Stephen King, On Writing (2000):
Writing is not life, but i think that sometimes it can be a way back to life. That was something I found out in the summer of 1999, when a man driving a blue van almost killed me.
King’s prose recounting being hit by a car is one of the most difficult pieces of writing I’ve read. He is an expert of his craft, pulling the reader into his body, experiencing the fades in and out of consciousness, the collapsed lung, the aftermath. We are seeing and viewing the world through his eyes; it’s extremely painful and masterfully executed.
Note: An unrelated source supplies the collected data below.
Estimated by a model fitted to DFT

Task: estimate the ML-predicted r²SCAN+rVV10 result for the interface between Nb(110) and Mo-terminated A15-structured Mo3Si(110) (remark: this method has passed no lab check, and failed one on pairs that react).
Answer: separation work 4.67 J m-2

Task: estimate the ML-predicted r²SCAN+rVV10 result for P4/mmm FePt(001) on Ia-3 AgSbF6(110) (remark: this method failed a lab check: work of separation).
Answer: ideal work of separation (W_sep) 1.62 J m-2

Task: estimate the ML-predicted r²SCAN+rVV10 result for the CrB4(101)/SnO2(100) interface (remark: this method failed a lab check: work of separation).
Answer: ideal work of separation (W_sep) 2.14 J m-2

Q: What does ML-predicted r²SCAN+rVV10 give for P63/mmc Ta2AlC(0001) on P4/mmm MnPt(001)?
A: The ideal work of separation (W_sep) is 4.65 J m-2.

Q: What does ML-predicted r²SCAN+rVV10 give for the TiSb2(101)/MgMoO4(110) interface (remark: this method failed a lab check: work of separation)?
A: The ideal work of separation (W_sep) is 0.66 J m-2.

Q: What does ML-predicted r²SCAN+rVV10 give for the YPd3(100)/NiSi(111) interface?
A: The ideal work of separation (W_sep) is 3.84 J m-2.

Task: estimate the ML-predicted r²SCAN+rVV10 result for the AlB2-type YSi2(10-10)/RbLaS2(10-14) interface (remark: this method failed a lab check: work of separation).
Answer: ideal work of separation (W_sep) 0.65 J m-2

Task: estimate the ML-predicted r²SCAN+rVV10 result for the cubic La(100)/CeO2(110) interface (remark: this method failed a lab check: work of separation).
Answer: ideal work of separation (W_sep) 2.66 J m-2

Q: What does ML-predicted r²SCAN+rVV10 give for the SrZnF4(001)/hexagonal GaN(10-10) interface?
A: The ideal work of separation (W_sep) is 1.37 J m-2.

Q: What does ML-predicted r²SCAN+rVV10 give for the LaRu2(100)/SrTiO3(110) interface (remark: this method failed a lab check: work of separation)?
A: The ideal work of separation (W_sep) is 1.59 J m-2.

Q: What does ML-predicted r²SCAN+rVV10 give for the interface between La(111) and zircon-structured YVO4(110) (remark: this method failed a lab check: a work of adhesion's change between two substrates)?
A: The separation work is 1.53 J m-2.

Q: What does ML-predicted r²SCAN+rVV10 give for Pm-3m ZrIr3(111) on P6/mmm ThNi2(0001)?
A: The ideal work of separation (W_sep) is 4.38 J m-2.

Task: estimate the ML-predicted r²SCAN+rVV10 result for P21/m In6S7(101) on R-3m TlErS2(0001).
Answer: ideal work of separation (W_sep) 0.3 J m-2

Q: What does ML-predicted r²SCAN+rVV10 give for the Fe(110)/InGaAs2(100) [zincblende (110)] interface (remark: this method failed a lab check: work of separation)?
A: The ideal work of separation (W_sep) is 2.4 J m-2.

Task: estimate the ML-predicted r²SCAN+rVV10 result for the interface between Y(0001) and N-terminated TaN(10−12) (tungsten carbide type) (remark: this method has passed no lab check, and failed one on pairs that react).
Answer: separation work 3.93 J m-2

Q: What does ML-predicted r²SCAN+rVV10 give for Pd(001) on PbWO4(101) (scheelite structure) (remark: this method failed a lab check: a work of adhesion's change between two substrates)?
A: The separation work is 0.91 J m-2.

Q: What does ML-predicted r²SCAN+rVV10 give for P63/mcm Hf5Al3N(10-10) on Pm-3m KZnF3(110) (remark: this method failed a lab check: work of separation)?
A: The ideal work of separation (W_sep) is 1.51 J m-2.

Q: What does ML-predicted r²SCAN+rVV10 give for the NbB2(10-11)/Ni3N(10-11) interface?
A: The ideal work of separation (W_sep) is 4.45 J m-2.

Q: What does ML-predicted r²SCAN+rVV10 give for the cubic TaN(100)/Ba2Nb5O9(001) interface?
A: The ideal work of separation (W_sep) is 1.39 J m-2.

Task: estimate the ML-predicted r²SCAN+rVV10 result for the PbBr2(001)/Ga2Te5(100) interface.
Answer: ideal work of separation (W_sep) 0.24 J m-2

Task: estimate the ML-predicted r²SCAN+rVV10 result for the SrHCl(001)/SrZn2P2(0001) interface.
Answer: ideal work of separation (W_sep) 0.29 J m-2

Q: What does ML-predicted r²SCAN+rVV10 give for the MoP2(010)/SrSe(100) interface (remark: this method failed a lab check: work of separation)?
A: The ideal work of separation (W_sep) is 0.51 J m-2.

Q: What does ML-predicted r²SCAN+rVV10 give for the LaMg3(110)/YH2(110) interface?
A: The ideal work of separation (W_sep) is 1.67 J m-2.

Q: What does ML-predicted r²SCAN+rVV10 give for the TiAlN2(110) [rock salt (100)]/Co2FeAl(111) interface?
A: The ideal work of separation (W_sep) is 2.66 J m-2.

Surrogate-model predictions

| formula | symmetry | case | functional | remark | result |
|---|---|---|---|---|---|
| monoclinic ZrO2 | - | complex of a Cl interstitial and a Ni atom at an interstitial site | ML-HSE06 | - | energy lowering upon pairing, Cl_i(-1) + Ni_i(-1) → Cl_i–Ni_i(-2) 0.38 eV |
| B1 MgO | - | N interstitial beside Ga substituting for Mg | ML-HSE06 | - | neutral complex dissociation energy 3.63 eV |
| 2H-WSe2 | - | oxygen replacing a selenium atom beside a Cd_W substitution | surrogate HSE06 | - | binding energy (positive if they attract) (Cd_W(-2) + O_Se(0) → Cd_W–O_Se(-2)) 0.49 eV |
| HfO2 | Pca21 | silicon at an oxygen site paired with an O_i interstitial | ML-HSE06 | - | binding energy when E_F lies at the conduction band's bottom 0.25 eV |
| silicon | - | complex of P on the Si sublattice and a single C interstitial at nearest-neighbour separation | ML-estimated HSE06 | - | energy released by the reaction P_Si(+1) + C_i(0) → P_Si–C_i(+1) 0.42 eV |
| NiSi | Pnma | germanium hopping via vacancies, orthorhombic, on Si's site, paired with a vacancy of Si | estimated r2SCAN | - | migration enthalpy 1.63 eV |
| diamond (C) | - | Ge_C-O_i pair | estimated HSE06 | - | binding energy of the pair in charge state 0 0.03 eV |
| hexagonal BN | - | single Ni interstitial directly beside N at a site normally held by B | surrogate HSE06 | shallow levels aren't counted | transition level above valence band (+2/+1) 0.36 eV |
| 3C-SiC | - | In on Si's site next to a vacancy of Si | surrogate HSE06 | - | reaction energy gain for In_Si(0) + v_Si(+1) → In_Si–v_Si(+1) 1 eV |
| bulk 2H-MoS2 | - | Li_Mo-Mg_Mo complex | ML-predicted HSE06 | shallow levels aren't counted | E(-1/-2) − E_VBM 0.8 eV |
| α-quartz SiO2 | P3221 | Lu_Si-H_i pair | surrogate HSE06 | - | equilibrium binding energy at mid-gap 2.16 eV |
| rutile SnO2 | - | As_O substitutional defect adjacent to Si on the Sn sublattice | ML-estimated HSE06 | shallow levels aren't counted | position of the 0/-1 level above the VBM 2.53 eV |
| zinc-blende InP | F-43m | nearest-neighbor pair of interstitial Cr and P in place of one In atom | ML-estimated HSE06 | - | stabilization energy of the pair in P_In(+1) + Cr_i(0) → P_In–Cr_i(+1) 1.1 eV |
| Hf0.5Zr0.5O2 in hafnia's polar orthorhombic form, with Hf and Zr in alternate (001) planes | - | single Al atom replacing Hf paired with a vacancy on the O sublattice at nearest-neighbour distance | ML-predicted HSE06 | - | energy released by the reaction Al_Hf(-1) + v_O(+1) → Al_Hf–v_O(0) 0.72 eV |
| fluorite CeO2 | - | nearest-neighbour pair of one Cl atom in place of a host O atom and one Mg atom in place of a host Ce atom | ML-estimated HSE06 | - | complex binding energy for total charge -1 1.36 eV |
| sapphire (Al2O3) | - | pair made of Ta at the Al position and a vanadium interstitial defect | surrogate hybrid DFT (HSE06) | shallow levels aren't counted | transition level above valence band (+1/0) 5.98 eV |
| YF3 | Pnma | mobile interstitial Ge carrying total charge +2, orthorhombic | ML-estimated r2SCAN | - | migration barrier 1.49 eV |
| wurtzite ZnO | P63mc | single N interstitial next to an empty Zn lattice site | ML-HSE06 | - | pair binding energy (v_Zn(-1) + N_i(+1) → v_Zn–N_i(0)) 3.44 eV |
| diamond-cubic Ge | Fd-3m | Li interstitial and one F atom in an interstitial position on neighbouring sites | estimated HSE06 | - | energy gain upon F_i(-1) + Li_i(+1) → F_i–Li_i(0) 0.55 eV |
| cubic Sc2O3 | Ia-3 | interstitial Cr next to interstitial F | estimated HSE06 | - | neutral-state association energy 3.53 eV |
| monoclinic Ga2O3 | - | interstitial O atom and one Ga atom in an interstitial position on neighbouring sites | estimated HSE06 | - | binding energy with the Fermi level at mid-gap 1.2 eV |
| GeO2 | P42/mnm | substitutional Be on the Ge sublattice diffusing with a Ge vacancy with charge -6, rutile | estimated r2SCAN | - | migration enthalpy 2.2 eV |
| hafnon, HfSiO4 | - | Al on Hf's site next to Mg on Si's site | ML-estimated HSE06 | shallow levels aren't counted | -1/-2 level relative to the VBM 2.09 eV |
| zinc-blende ZnS | - | extra Cl atom between lattice sites paired with the Fe interstitial at nearest-neighbour distance | ML-predicted HSE06 | - | association energy for Cl_i(-1) + Fe_i(0) → Cl_i–Fe_i(-1) 0.38 eV |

One of Google’s main selling points with Project Glass1 is the ability to share first-hand experiences and perspectives. At the I/O 2012 Conference, Google shared a first person perspective of a dentist’s office hoping for a visceral response, bonding the viewer to the picture-taker as well as Project Glass itself. Despite Project Glass being little more than a modified helmet cam, it’s being sold as an innovative way to share the world: allow friends to vicariously live through you.
Project Glass is attempting to use technology to bring Stephen King’s abilities to the general public. I may never write a passage as haunting as King’s accident, but maybe I’ll take a picture or video that elicits an emotional response matching that level of intensity2.
Industries are continually interrupted when the tools of the trade become readily accessible: the music industry with low priced computers, allowing easy recording and mixing; movie industry with the introduction of digital recording; the publishing world with the popularity of ebooks, the internet, and self publishing.
Google is marketing Project Glass as a device as influential as the above interruptions. According to Google, viewing a picture where a baby is making eye contact with the camera, rather than looking elsewhere, is a revolutionary difference, disrupting entire industries built on emotional response.
We’ll have to wait to see if Project Glass has the power to change the world. I don’t think it will happen in Glass’ first form, or the second or third (if the product makes it that far). Augmented reality has a long way to go, and there’s a good chance that Google’s glasses may someday appear in a bin next to Nintendo’s Virtual Boy.
I can’t, however, fault a company for reaching.